> EXERCISE DESCRIPTION
Search the listing below for the line containing "When neutral antisite". From there through the line containing "4.15 eV per atom", transcribe every line exactly, both ends included.

•••

Simulation summary

We ran PBE+D3(BJ) on neutral antisite Mo on the Re sublattice in ReMoS4 in Pmma, no. 51 (24-atom host supercell) and found that its DOS within ~0.4 eV of E_F is 0.367 states/eV per atom.

We ran LDA on calcium diazenide in I4/mmm, no. 139 and found that its DOS within ~0.4 eV of E_F is 0.449 states/eV per atom.

When I substituting for Se (site 2 of 3) in NbWSe3Te in P3m1 (1 in 12) is calculated with optB88-vdW (remark: doubtful: the average over energy may be far from the value at the Fermi level itself, and can even change the other way), the DOS within ~0.4 eV of E_F is 0.347 states/eV per atom.

We ran PBE on ordered Sn0.375Si0.125Ge0.5 in P-43m, no. 215 and found that its DOS within ~0.4 eV of E_F is 0.041 states/eV per atom.

When a substitutional Fe impurity at the W site in WSiC2 in P3m1, no. 156 (25% Fe doping) is calculated with r²SCAN, the DOS within ~0.4 eV of E_F is 0.289 states/eV per atom, the DOS spin polarization near E_F is -0.86 %, the M_tot per cell is 2.245 Bohr magnetons and the max. atomic spin moment m_s is 2.511 Bohr magnetons.

When a substitutional Zn impurity at the In site in indium bismuthide in P4/nmm, no. 129 (1 out of 16) is calculated with PBE, the DOS within ~0.4 eV of E_F is 0.402 states/eV per atom.

We ran PBEsol on Zn3CdPt3Li in P-4m2, no. 115 and found that its DOS within ~0.4 eV of E_F is 0.329 states/eV per atom.

We ran r²SCAN on CsCl-type CuY and found that its DOS within ~0.4 eV of E_F is 0.625 states/eV per atom.

We ran r²SCAN+rVV10 on a neutral Ti vacancy defect in NiCo2TiSi5 in Imm2, no. 44 (36-atom host supercell) and found that its DOS within ~0.4 eV of E_F is 0.406 states/eV per atom.

When a substitutional S impurity at the Sb site in AlInNSb in R3m, no. 160 (1 out of 7) is calculated with r²SCAN, the DOS within ~0.4 eV of E_F is 0.169 states/eV per atom.

When a substitutional Ge impurity at the Si site (next to 4 Co) in NiCo3Si8 in Pmmm, no. 47 (1 out of 16) is calculated with PBE, the DOS within ~0.4 eV of E_F is 0.279 states/eV per atom.

When a substitutional Al impurity at the Ge site (next to 2 Ge, 2 Pd and 4 Pt) in PdPt3Ge2Si2 in Pm, no. 6 (25% Al doping) is calculated with LDA, the DOS within ~0.4 eV of E_F is 0.236 states/eV per atom.

When Au2CuSn3 in P-3m1 is calculated with rSCAN, the DOS within ~0.4 eV of E_F is 0.332 states/eV per atom.

When a neutral Ge vacancy defect in MoGeSi in I4mm, no. 107 (27-atom host supercell) is calculated with optB88-vdW, the DOS within ~0.4 eV of E_F is 0.407 states/eV per atom.

When fcc aluminum is calculated with revPBE, the DOS within ~0.4 eV of E_F is 0.400 states/eV per atom.

We ran optB88-vdW on MoMg2N2Cl in P-6m2, no. 187 (remark: doubtful) and found that its DOS within ~0.4 eV of E_F is 0.453 states/eV per atom.

When Fe substituting for Ti (site 5 of 5) in CrTi5ZrN7 in I4mm (20% Fe) is calculated with PBEsol, the DOS within ~0.4 eV of E_F is 0.520 states/eV per atom, the DOS spin polarization near E_F is -17.68 %, the M_tot per cell is 4.055 Bohr magnetons and the max. atomic spin moment m_s is 1.887 Bohr magnetons.

When a neutral Sn vacancy defect in SnPb in F-43m, no. 216 (32-atom host supercell) is calculated with PBE (remark: doubtful), the DOS within ~0.4 eV of E_F is 0.444 states/eV per atom.

When a neutral S vacancy defect (site 8 of 8) in MoW2NbS8 in P3m1, no. 156 (36-atom host supercell) is calculated with LDA (remark: doubtful), the DOS within ~0.4 eV of E_F is 0.242 states/eV per atom.

When a neutral Se vacancy defect (site 2 of 2) in MoZrSe2Te2 in Pm, no. 6 (24-atom host supercell) is calculated with rev-vdW-DF2, the DOS within ~0.4 eV of E_F is 0.557 states/eV per atom.

When neutral antisite Te on the Ti sublattice in SnTi2ZrTe8 in P2/m, no. 10 (24-atom host supercell) is calculated with PBE+D3(BJ), the DOS within ~0.4 eV of E_F is 0.510 states/eV per atom.

When a substitutional Ag impurity at the Sn site in SnSb2S2Te2 in R-3m, no. 166 (14.3% Ag doping) is calculated with LDA, the DOS within ~0.4 eV of E_F is 0.327 states/eV per atom.

We ran r²SCAN on PdBi in P6_3/mmc, no. 194 and found that its DOS within ~0.4 eV of E_F is 0.465 states/eV per atom.

We ran WC on VNbN2 in Pmm2, no. 25 (remark: doubtful: the average over energy may be far from the value at the Fermi level itself, and can even change the other way) and found that its DOS within ~0.4 eV of E_F is 0.197 states/eV per atom.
First-principles data

* AlGeP (space group Imm2): r²SCAN+rVV10 crystallographic density D_x 3.40 g/cm^3, formation energy ΔE_cp relative to the most competing phases 121 meV/atom, cohesive energy (E_coh) 4.15 eV per atom
* iron thiogallate (space group P3̄m1): r²SCAN+rVV10 crystallographic density D_x 3.85 g/cm^3, formation energy ΔE_cp relative to the most competing phases 27 meV/atom
* CdZnSe₂ (space group P4̄m2): r²SCAN+rVV10 crystallographic density D_x 5.51 g/cm^3, formation energy ΔE_cp relative to the most competing phases 14 meV/atom, cohesive energy (E_coh) 2.86 eV per atom
* Hf4N (space group C2/m): r2SCAN meta-GGA crystallographic density D_x 13.16 g/cm^3, formation energy ΔE_cp relative to the most competing phases -1 meV/atom, cohesive energy (E_coh) 6.89 eV per atom, N(E_F) 0.42 per eV per atom
* Hf7RhPd16Sn8 (space group Fm-3m): r2SCAN meta-GGA crystallographic density D_x 11.91 g/cm^3, formation energy ΔE_cp relative to the most competing phases 96 meV/atom, cohesive energy (E_coh) 5.09 eV per atom, N(E_F) 0.37 per eV per atom
* sodium cyanate (space group R3m): r2SCAN meta-GGA crystallographic density D_x 1.94 g/cm^3, formation energy ΔE_cp relative to the most competing phases 79 meV/atom, cohesive energy (E_coh) 5.12 eV per atom [experiment: density 1.937 g/cm³ (F5_1 type)]
* CeAsO3 (space group P21/c): r²SCAN+rVV10 crystallographic density D_x 6.19 g/cm^3, formation energy ΔE_cp relative to the most competing phases 39 meV/atom, cohesive energy (E_coh) 5.85 eV per atom
* AuInBi (space group R3̄m): r²SCAN+rVV10 crystallographic density D_x 11.15 g/cm^3, formation energy ΔE_cp relative to the most competing phases 38 meV/atom, cohesive energy (E_coh) 3.14 eV per atom, N(E_F) 0.34 per eV per atom
* SnGeS₂ (space group Pmc2₁): optB86b-vdW crystallographic density D_x 4.71 g/cm^3, formation energy ΔE_cp relative to the most competing phases 5 meV/atom
* La3Rh2 (space group R-3): r2SCAN meta-GGA crystallographic density D_x 7.79 g/cm^3, formation energy ΔE_cp relative to the most competing phases 18 meV/atom, cohesive energy (E_coh) 5.22 eV per atom, N(E_F) 0.65 per eV per atom
* Y₄SbS₂ (space group Cmcm): r²SCAN+rVV10 crystallographic density D_x 5.23 g/cm^3, formation energy ΔE_cp relative to the most competing phases 12 meV/atom, cohesive energy (E_coh) 5.50 eV per atom, N(E_F) 0.32 per eV per atom
* W₅N₆ (space group P6₃/mcm): r2SCAN meta-GGA crystallographic density D_x 14.36 g/cm^3, formation energy ΔE_cp relative to the most competing phases 172 meV/atom, cohesive energy (E_coh) 6.58 eV per atom, N(E_F) 0.02 per eV per atom
* Li₂CaO₂ (space group P3̄m1): r2SCAN meta-GGA crystallographic density D_x 2.74 g/cm^3, formation energy ΔE_cp relative to the most competing phases 26 meV/atom, cohesive energy (E_coh) 4.63 eV per atom
* MnAs2Se4 (space group R-3m): r²SCAN+rVV10 crystallographic density D_x 5.51 g/cm^3, formation energy ΔE_cp relative to the most competing phases 34 meV/atom, cohesive energy (E_coh) 3.24 eV per atom
* ScSnO (space group P4/nmm): r2SCAN meta-GGA crystallographic density D_x 5.68 g/cm^3, formation energy ΔE_cp relative to the most competing phases 100 meV/atom, cohesive energy (E_coh) 5.58 eV per atom, N(E_F) 0.21 per eV per atom
* La₃Pd₄Ga₇ (space group C2/m): r2SCAN meta-GGA crystallographic density D_x 8.02 g/cm^3, formation energy ΔE_cp relative to the most competing phases 61 meV/atom, cohesive energy (E_coh) 4.23 eV per atom, N(E_F) 0.45 per eV per atom
* Ta₃NbC₄ (space group Pm3̄m): r2SCAN meta-GGA crystallographic density D_x 12.74 g/cm^3, formation energy ΔE_cp relative to the most competing phases 10 meV/atom, cohesive energy (E_coh) 8.27 eV per atom, N(E_F) 0.32 per eV per atom
* NaHgAsO₄ (space group Cmcm): r2SCAN meta-GGA crystallographic density D_x 6.11 g/cm^3, formation energy ΔE_cp relative to the most competing phases 34 meV/atom, cohesive energy (E_coh) 3.55 eV per atom
* Sc2CS (space group R-3m): r2SCAN meta-GGA crystallographic density D_x 3.65 g/cm^3, formation energy ΔE_cp relative to the most competing phases -62 meV/atom, cohesive energy (E_coh) 6.20 eV per atom
* Sc₃As₂Te (space group I4/mmm): r2SCAN meta-GGA crystallographic density D_x 5.15 g/cm^3, formation energy ΔE_cp relative to the most competing phases 90 meV/atom, cohesive energy (E_coh) 4.83 eV per atom, N(E_F) 0.32 per eV per atom
* MgV₄O₈ (space group P1̄): r²SCAN+U crystallographic density D_x 4.10 g/cm^3, formation energy ΔE_cp relative to the most competing phases 101 meV/atom
* Li₄Ni₃V₃Sb₂O₁₆ (space group C2/m): r²SCAN+U crystallographic density D_x 4.75 g/cm^3, formation energy ΔE_cp relative to the most competing phases 56 meV/atom
* wurtz-stannite AgCd₂GaS₄: r2SCAN meta-GGA crystallographic density D_x 4.69 g/cm^3, formation energy ΔE_cp relative to the most competing phases -1 meV/atom, cohesive energy (E_coh) 3.18 eV per atom [experiment: density 4.7557 g/cm³ (orthorhombic, X-ray density)]
* Li₄Sr₃Ge₂N₆ (space group C2/m): r2SCAN meta-GGA crystallographic density D_x 4.46 g/cm^3, formation energy ΔE_cp relative to the most competing phases -14 meV/atom, cohesive energy (E_coh) 3.94 eV per atom
* bcc potassium metal: r2SCAN meta-GGA crystallographic density D_x 0.85 g/cm^3, cohesive energy (E_coh) 0.85 eV per atom, N(E_F) 0.723 per eV per atom [experiment: density 0.86 g/cm³ (bcc), cohesive energy 89 kJ/mol (atomization energy)]
* CaBe2Ge2-type LaNi₂As₂: r2SCAN meta-GGA crystallographic density D_x 7.93 g/cm^3, formation energy ΔE_cp relative to the most competing phases 10 meV/atom, cohesive energy (E_coh) 4.71 eV per atom, N(E_F) 0.38 per eV per atom
* LaB3O6 (space group C2/c): r²SCAN+rVV10 crystallographic density D_x 4.25 g/cm^3, formation energy ΔE_cp relative to the most competing phases 20 meV/atom, cohesive energy (E_coh) 7.04 eV per atom [experiment: density 4.219 g/cm³ (single crystal, calculated from X-ray cell)]
* AgAl8 (space group I4/mmm): r2SCAN meta-GGA crystallographic density D_x 3.70 g/cm^3, formation energy ΔE_cp relative to the most competing phases 35 meV/atom, cohesive energy (E_coh) 3.49 eV per atom, N(E_F) 0.32 per eV per atom
* CeThSi (space group I4/mmm): r²SCAN+rVV10 crystallographic density D_x 8.73 g/cm^3, formation energy ΔE_cp relative to the most competing phases -9 meV/atom, cohesive energy (E_coh) 5.75 eV per atom, N(E_F) 1.07 per eV per atom
* paramelaconite (Cu₄O₃): GGA-PBEsol crystallographic density D_x 6.12 g/cm^3, formation energy ΔE_cp relative to the most competing phases 24 meV/atom, N(E_F) 0.17 per eV per atom [experiment: density 6.04 g/cm³ (paramelaconite, tetragonal)]
* GaCrO3 (space group P21/m): r²SCAN+U+rVV10 crystallographic density D_x 5.00 g/cm^3, formation energy ΔE_cp relative to the most competing phases 94 meV/atom
* NiB2O4 (space group C2/c): r²SCAN+U crystallographic density D_x 4.46 g/cm^3, formation energy ΔE_cp relative to the most competing phases -3 meV/atom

Computed values

PBEsol gives BaPbHf2O6 (No. 123) (+1.6% biaxial strain in the (001) plane) a lattice constant a of 4.198 Å, a lattice constant c of 8.195 Å, a density of 9.169 g/cm³, a mean distance to the nearest neighbour of 2.241 Å, a shortest distance from O to its first shell of neighbours of 2.027 Å and a longest distance from O to its first shell of neighbours of 2.099 Å. PBE gives Na6Cl5Br (Cmmm) (-1.5% biaxial strain in the (010) plane) a lattice constant a of 5.665 Å, a lattice constant b of 17.35 Å, a lattice constant c of 5.661 Å, a density of 2.358 g/cm³, a mean distance to the nearest neighbour of 2.823 Å and a shortest distance from Na to its first shell of neighbours of 2.806 Å. PBE gives Hf4CN3 (No. 12) (+3% biaxial strain in the (001) plane) a lattice constant a of 11.03 Å, a lattice constant b of 3.325 Å, a lattice constant c of 5.504 Å, a density of 12.84 g/cm³, a mean distance to the nearest neighbour of 2.267 Å and a shortest distance from C to its first shell of neighbours of 2.260 Å. PBEsol gives tetragonal ZrO2 (+1% biaxial strain in the (110) plane) a lattice constant a of 3.597 Å, a lattice constant c of 5.228 Å, a density of 6.050 g/cm³, a mean distance to the nearest neighbour of 2.076 Å, a shortest distance from Zr to its first shell of neighbours of 2.076 Å and a longest distance from Zr to its first shell of neighbours of 2.076 Å. Experiment gives unstrained ZrO2 (tetragonal, P42/nmc) a = 5.11 Å (face-centred fluorite-type cell) and a density of 6.1 g/cm³ (high-temperature form). PBE predicts that calcite-type NaNO3 (-2% biaxial strain in the (0001) plane) has a lattice constant a of 5.060 Å, a lattice constant c of 17.43 Å, a density of 2.191 g/cm³, a mean distance to the nearest neighbour of 1.497 Å, a shortest distance from N to its first shell of neighbours of 1.267 Å and a longest distance from N to its first shell of neighbours of 1.267 Å. In experiments on unstrained NaNO3 (soda niter (calcite type), R-3c), a = 5.07, c = 16.829 Å (298 K, X-ray diffraction). In experiments on unstrained NaNO3 (trigonal, R-3c), the density is 2.26 g/cm³ (single crystal). LDA gives Mo2Ir (No. 225) (at 3 GPa) a lattice constant a of 5.917 Å, a density of 12.32 g/cm³, a mean distance to the nearest neighbour of 2.562 Å and a mean distance from the Ir site to its 8 nearest neighbours of 2.562 Å. PBE gives ordered Sc0.8In0.2N (No. 71) (-1.6% biaxial strain in the (010) plane) a lattice constant a of 3.171 Å, a lattice constant b of 4.597 Å, a lattice constant c of 15.79 Å, a density of 5.264 g/cm³, a mean distance to the nearest neighbour of 2.215 Å and a shortest distance from Sc to its first shell of neighbours of 2.183 Å. PBE+D3(BJ) gives HfTiPtSe6 (P3m1) (+1.5% biaxial strain in the (0001) plane) a lattice constant a of 3.715 Å, a lattice constant c of 16.77 Å, a density of 7.418 g/cm³, a mean distance to the nearest neighbour of 2.591 Å, a shortest distance from Pt to its first shell of neighbours of 2.511 Å and a longest distance from Pt to its first shell of neighbours of 2.514 Å. r2SCAN predicts that Ag10Cu2Sn3Sb (No. 6) (-0.8% uniaxial strain along [010]) has a lattice constant a of 6.042 Å, a lattice constant b of 4.670 Å, a lattice constant c of 10.31 Å, a density of 9.611 g/cm³, a mean distance to the nearest neighbour of 2.867 Å and a shortest distance from Sn to its first shell of neighbours of 2.821 Å. PBE predicts that InGa5N6 (No. 146) (+1.6% biaxial strain in the (11-20) plane) has a lattice constant a of 5.736 Å, a lattice constant c of 16.25 Å, a density of 5.967 g/cm³, a mean distance to the nearest neighbour of 1.993 Å, a shortest distance from In to its first shell of neighbours of 2.154 Å and a longest distance from In to its first shell of neighbours of 2.165 Å. PBE gives Zr2Nb3N5 (R-3m) a lattice constant a of 3.181 Å, a lattice constant c of 38.67 Å, a density of 7.808 g/cm³ and a mean distance to the nearest neighbour of 2.234 Å. PBE gives TiNbO4 (No. 65) a lattice constant a of 6.682 Å, a lattice constant b of 6.824 Å, a lattice constant c of 2.984 Å, a density of 4.997 g/cm³ and a mean distance to the nearest neighbour of 2.003 Å. PBE+D3(BJ) predicts that CuInBr4 (No. 12) (at 1.5 GPa) has a lattice constant a of 12.18 Å, a lattice constant b of 3.843 Å, a lattice constant c of 6.572 Å, a density of 5.472 g/cm³, a mean distance to the nearest neighbour of 2.644 Å and a shortest distance from In to its first shell of neighbours of 2.634 Å. rev-vdW-DF2 predicts that W3MoSe7Te (P3m1) (+1% uniaxial strain along [1-100]) has a lattice constant a of 3.355 Å, a lattice constant c of 26.40 Å, a density of 8.618 g/cm³, a mean distance to the nearest neighbour of 2.561 Å, a shortest distance from Se to its first shell of neighbours of 2.542 Å and a longest distance from Se to its first shell of neighbours of 2.558 Å. PBE+D3(BJ) gives ordered GaTe0.5Se0.5 (No. 8) a lattice constant a of 10.49 Å, a lattice constant b of 3.983 Å, a density of 5.406 g/cm³, a mean distance to the nearest neighbour of 2.533 Å, a β of the conventional cell of 105.9 ° and a shortest distance from Te to its first shell of neighbours of 2.675 Å. PBEsol gives Sr2BN2Br (No. 166) a lattice constant a of 4.085 Å, a lattice constant c of 26.44 Å, a density of 3.832 g/cm³ and a mean distance to the nearest neighbour of 2.048 Å. Experimentally, it has a = 4.117 Å (powder X-ray diffraction). Experimentally, Sr2BN2Br (trigonal) has a density of 3.77 g/cm³ (X-ray density).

•••

> WRITTEN RESPONSE
When neutral antisite Te on the Ti sublattice in SnTi2ZrTe8 in P2/m, no. 10 (24-atom host supercell) is calculated with PBE+D3(BJ), the DOS within ~0.4 eV of E_F is 0.510 states/eV per atom.

When a substitutional Ag impurity at the Sn site in SnSb2S2Te2 in R-3m, no. 166 (14.3% Ag doping) is calculated with LDA, the DOS within ~0.4 eV of E_F is 0.327 states/eV per atom.

We ran r²SCAN on PdBi in P6_3/mmc, no. 194 and found that its DOS within ~0.4 eV of E_F is 0.465 states/eV per atom.

We ran WC on VNbN2 in Pmm2, no. 25 (remark: doubtful: the average over energy may be far from the value at the Fermi level itself, and can even change the other way) and found that its DOS within ~0.4 eV of E_F is 0.197 states/eV per atom.
First-principles data

* AlGeP (space group Imm2): r²SCAN+rVV10 crystallographic density D_x 3.40 g/cm^3, formation energy ΔE_cp relative to the most competing phases 121 meV/atom, cohesive energy (E_coh) 4.15 eV per atom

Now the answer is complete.